■ Exercise objective
Every line of the material must come back exactly as given.

■ Data supplied
= = = = =

Calculated properties

Task: estimate the hybrid DFT (HSE06) result for Pd substituting for Pt (site 1 of 4) in Ca2Pt7ZnP3 (I-4m2) (1 in 14).
Answer: density of states within about 0.4 eV of the Fermi level 0.236 states/eV per atom

Q: What does hybrid DFT (HSE06) give for a neutral Ca-on-Mg antisite in CaMg2Cu2 (I4/mmm) (25-atom cell)?
A: The density of states within about 0.4 eV of the Fermi level is 0.392 states/eV per atom.

Q: What does r²SCAN+rVV10 give for O4 V2 Zn1 (P3m1)?
A: The density of states within about 0.4 eV of the Fermi level is 0.399 states/eV per atom, the spin polarisation near the Fermi level is 99.88 % and the largest spin moment on one atom is 1.919 μB.
Experimentally, O4 V2 Zn1 (Fd-3m) has an ordered moment of 0.8 μB (for V).

Q: What does WC give for Ti3Cu4 (I4/mmm)?
A: The density of states within about 0.4 eV of the Fermi level is 0.581 states/eV per atom, the spin polarisation near the Fermi level is 3.13 % and the largest spin moment on one atom is 0.330 μB.
In the lab, it shows an ordered moment of 0.17 μB (single crystal, for Ti, 5 K, single-crystal neutron diffraction).

Q: What does DFT (PBEsol) give for a neutral vacancy on the La sublattice (next to 4 Cl and 2 In) in Cl5 In1 La4 (C2/m) (calculated in a cell of 30 atoms)?
A: The density of states within about 0.4 eV of the Fermi level is 0.524 states/eV per atom.

Q: What does DFT (r2SCAN) give for Ti-site Hf in Ge1 Ni1 Ti1 (P4/nmm) (1-in-8 replacement)?
A: The density of states within about 0.4 eV of the Fermi level is 0.530 states/eV per atom.

Task: estimate the DFT (PBEsol) result for CaZn3In (Fmm2).
Answer: density of states within about 0.4 eV of the Fermi level 0.432 states/eV per atom

Q: What does DFT (r2SCAN) give for Sn1 Te4 Y5 (I4/m)?
A: The density of states within about 0.4 eV of the Fermi level is 0.464 states/eV per atom.

Q: What does MS0 give for a neutral C vacancy (site 4 of 4) in Sn2Si5C4Ge3 (P1) (28-atom cell)?
A: The density of states within about 0.4 eV of the Fermi level is 0.178 states/eV per atom.

Q: What does SCAN+rVV10 give for a neutral Ga interstitial in Y3TiGa12 (P4/mmm) (32-atom cell)?
A: The density of states within about 0.4 eV of the Fermi level is 0.382 states/eV per atom.

Q: What does PBEsol+SOC give for Co1 Ni1 Rh8 (P2/m)?
A: The density of states within about 0.4 eV of the Fermi level is 1.383 states/eV per atom, the largest spin moment on one atom is 1.730 μB, the largest orbital moment on one atom, in size is 0.084 μB and the energy of mixing from Rh4Co and Rh4Ni in the R-3m structure is 0.331 meV/atom.

Task: estimate the DFT (PBEsol) result for Al1 Mn1 (P4/mmm).
Answer: density of states within about 0.4 eV of the Fermi level 0.595 states/eV per atom, spin polarisation near the Fermi level -40.16 % and largest spin moment on one atom 2.286 μB
In the lab, Al1 Mn1 (τ, P4/mmm) shows an ordered moment of 1.94 μB (for Mn).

= = = = =

■ Response to this task
Calculated properties

Task: estimate the hybrid DFT (HSE06) result for Pd substituting for Pt (site 1 of 4) in Ca2Pt7ZnP3 (I-4m2) (1 in 14).
Answer: density of states within about 0.4 eV of the Fermi level 0.236 states/eV per atom

Q: What does hybrid DFT (HSE06) give for a neutral Ca-on-Mg antisite in CaMg2Cu2 (I4/mmm) (25-atom cell)?
A: The density of states within about 0.4 eV of the Fermi level is 0.392 states/eV per atom.

Q: What does r²SCAN+rVV10 give for O4 V2 Zn1 (P3m1)?
A: The density of states within about 0.4 eV of the Fermi level is 0.399 states/eV per atom, the spin polarisation near the Fermi level is 99.88 % and the largest spin moment on one atom is 1.919 μB.
Experimentally, O4 V2 Zn1 (Fd-3m) has an ordered moment of 0.8 μB (for V).

Q: What does WC give for Ti3Cu4 (I4/mmm)?
A: The density of states within about 0.4 eV of the Fermi level is 0.581 states/eV per atom, the spin polarisation near the Fermi level is 3.13 % and the largest spin moment on one atom is 0.330 μB.
In the lab, it shows an ordered moment of 0.17 μB (single crystal, for Ti, 5 K, single-crystal neutron diffraction).

Q: What does DFT (PBEsol) give for a neutral vacancy on the La sublattice (next to 4 Cl and 2 In) in Cl5 In1 La4 (C2/m) (calculated in a cell of 30 atoms)?
A: The density of states within about 0.4 eV of the Fermi level is 0.524 states/eV per atom.

Q: What does DFT (r2SCAN) give for Ti-site Hf in Ge1 Ni1 Ti1 (P4/nmm) (1-in-8 replacement)?
A: The density of states within about 0.4 eV of the Fermi level is 0.530 states/eV per atom.

Task: estimate the DFT (PBEsol) result for CaZn3In (Fmm2).
Answer: density of states within about 0.4 eV of the Fermi level 0.432 states/eV per atom

Q: What does DFT (r2SCAN) give for Sn1 Te4 Y5 (I4/m)?
A: The density of states within about 0.4 eV of the Fermi level is 0.464 states/eV per atom.

Q: What does MS0 give for a neutral C vacancy (site 4 of 4) in Sn2Si5C4Ge3 (P1) (28-atom cell)?
A: The density of states within about 0.4 eV of the Fermi level is 0.178 states/eV per atom.

Q: What does SCAN+rVV10 give for a neutral Ga interstitial in Y3TiGa12 (P4/mmm) (32-atom cell)?
A: The density of states within about 0.4 eV of the Fermi level is 0.382 states/eV per atom.

Q: What does PBEsol+SOC give for Co1 Ni1 Rh8 (P2/m)?
A: The density of states within about 0.4 eV of the Fermi level is 1.383 states/eV per atom, the largest spin moment on one atom is 1.730 μB, the largest orbital moment on one atom, in size is 0.084 μB and the energy of mixing from Rh4Co and Rh4Ni in the R-3m structure is 0.331 meV/atom.

Task: estimate the DFT (PBEsol) result for Al1 Mn1 (P4/mmm).
Answer: density of states within about 0.4 eV of the Fermi level 0.595 states/eV per atom, spin polarisation near the Fermi level -40.16 % and largest spin moment on one atom 2.286 μB
In the lab, Al1 Mn1 (τ, P4/mmm) shows an ordered moment of 1.94 μB (for Mn).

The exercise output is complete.